Master Nyojo was a demanding and rigourous person. One day, during the course of a sesshin, Dogen had a great shock. While seated in zazen his neighbour fell asleep on his zafu. Nyojo exclaimed in a loud voice: "Shin jin datsu raku (reject body and mind)!" and hit the monk hard with his sandal, causing him to fall from his seat. On hearing these words Dogen had an internal revolution. After zazen Dogen went to the room of his master and said to him: "Shin jin datsu raku, I have abandoned body and mind". Nyojo answered him with: "Datsu raku shin jin, abandon again body and mind".
Dogen remained another two years close to Nyojo, until he decided to return to Japan. His master confirmed that it was time for him to teach on his return " the teaching of buddhism helping others to awaken to the universal truth". In 1227 Dogen returned to Japan, taking only with him zazen, shikantaza, just as his master had shown him. On his return to Japan, they asked him: "What did you discover?" Dogen replied: "I came back with empty hands". In his book Eihei Koroku, he wrote later: "Having studied only with my master Nyojo and plainly understanding that the eyes are horizontal and the nose vertical, I return home with empty hands... Starting tomorrow, in the morning, the sun will rise in the East; disturbed by night, the moon goes down in the West. The clouds disappear and the mountains manifest their reality, rain shall stop falling and the Four Mountains (birth, old age, sickness and death) will become level."

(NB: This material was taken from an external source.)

Computed values

Formula; Symmetry; System; experiment; Functional; Remark; Result
Al4Ti; I4/m; -; -; HSE06; -; B_0 98 GPa
SnCdGe2P3As; P1; -; -; MACE-MPA-0 (machine-learned potential); -; B_0 39 GPa
Pb2H3Br; P-3m1; -; -; HSE06; -; theoretical VBM–CBM gap 0.00 eV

Dogen first based himself at Kennin-ji, the temple of Myozen, his first master with whom he had gone to China and who died during the journey. It was in this temple that he wrote his first collection: Fukanzazengi, universal rules for the practice of zazen. It is the core of his teaching: just sitting down in an exact posture without seeking anything, letting thoughts pass like clouds in the sky.
Later Dogen left the temple at Kennin-ji to establish himself in three temples successively, all situated in the region of Kyoto: Annyoin, a small hermitage in 1230, later Kannon Dorin in 1233 and finally Kosho-ji where, with the help of donations, he constructed the first truly independent zen monastery of Japan in 1236. In Kosho-ji he started editing the first chapters of his monumental work: Shobogenzo, "The Treasure of the Eye of the True Law", ninety five chapters containing the essence of his philosophical and religious vision.
Between 1233 and 1243 many disciples gathered around him and followed his teaching, particularly Ejo (in 1234) who would become his succesor. His fame continued to grow. He drove people on to practice assiduously, just as he had been taught by his master Nyojo in China. Dogen's success, this breath of fresh air he brought to a calcified buddhism attracted hostility from the clerical hierarchy. So much so that in 1243, monks from Mount Hiei tried to burn down his temple at Kosho-ji. As a result, Dogen decided to leave behind the agitation of the cities and the confusion they can create in the spirit. Thanks to the support of a lay disciple, lord of the province of Echizen in the north east of the country, (nowadays the prefecture of Fukui), on the coast, he constructed a new temple, which he baptised, "temple of eternal peace", Eihei-ji, where Ejo would later become abbott, after his death.
There, in the calm of the vast mountain, he continued to teach zen to his disciples and continued work on the Shobogenzo. Far away from the world, he only left this place once, during the winter of 1247-1248 to visit the shogun in Kamakura, at the invitation of general Hojo Tokiyori. Tokiyori was fascinated by Dogen and wanted him to stay close by. He would build Dogen a great monastery. Dogen rejected his proposal, preferring solitude. He continued practicing zazen until 1252, at the age of just fifty two years, he fell gravely ill. He went to Kyoto to receive care, without succes. He passed away on the 28th. of august 1253 in the temple of Takatsuji.